Question : dynamical job memory allocation?
We use mainly slurm as scheduler on our HPC cluster. Unfortunately we have jobs that intermittently encounters a memory allocation spike, leading to an "OUT_OF_MEMORY" error and resulting in the job being terminated. With SLURM, the total memory ressource allocated to a job should be defined beforehand and the only way to tackle this porblem is to increase to total amount of memory, leading to waste of memory ressources on the cluster. I am wondering if one can solve this problem elegantly with the flux framework, by introducing a kind of memory pool which will increase only if needed ?
If I understand correctly, you are proposing an evolving job that would request a base amount of memory per task at job submission, but could grow at runtime if memory needs are expected to increase?

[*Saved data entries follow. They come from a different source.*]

Sr2CdBiSb (Cmc21); DFT-PBEsol; volume: 33.2 Å³/atom
Mg6Bi2N (Fm-3m), (111) surface, 20.8 Å film; DFT-PBEsol; surface formation energy: 0.57 J/m^2
Ge7Si9 (Cm, monoclinic), neutral silicon vacancy (V_Si) (site 7 of 9), Ge-rich limit, 48-atom supercell; PET-OMat-S (machine-learned potential); E_f: 3.45 eV
Ca4Bi4O8IBr3 (Cm, monoclinic); DFT-r2SCAN; average electron effective mass: 0.65 m_e
Hf4S3Se3Te2 (P3m1), neutral Hf vacancy (site 1 of 4), 36-atom cell, from the pure elements; DFT (LDA) (remark: doubtful: it includes the strain energy of another functional's geometry); E_f: 7.30 eV
Sc3RhCo2 (P4/mmm, tetragonal); DFT-r2SCAN; volume: 15.8 Å³/atom
Cd2Hg2ZnS5 (010) surface (Cm, monoclinic), t_film = 8.1 Å; DFT-r2SCAN; CBM depth below vacuum: 4.42 eV
Li4Ba3Bi4 (C2/m), Sb substituting for Bi (6-fold site), 1 in 12; MACE-MPA-0 (machine-learned potential); ΔE_sub: -0.26 eV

Conceptually, Flux does support grow and shrink, but unfortunately this is not practically supported at this time. In fact, production Flux does not yet support memory-as-resource, though the Fluxion scheduler does. So we have a ways yet to go to support this use case.
In order for this to work, the job would need to know beforehand that the memory allocation spike is imminent, it would need to request from the enclosing instance an increase in memory, and that memory would need to actually be available (unallocated) in a location in which it is usable (i.e. at least on the same nodes as the tasks that need the new memory, better if on the same NUMA domain, etc.) So, this is an interesting and challenging problem, and probably would be an area of active research.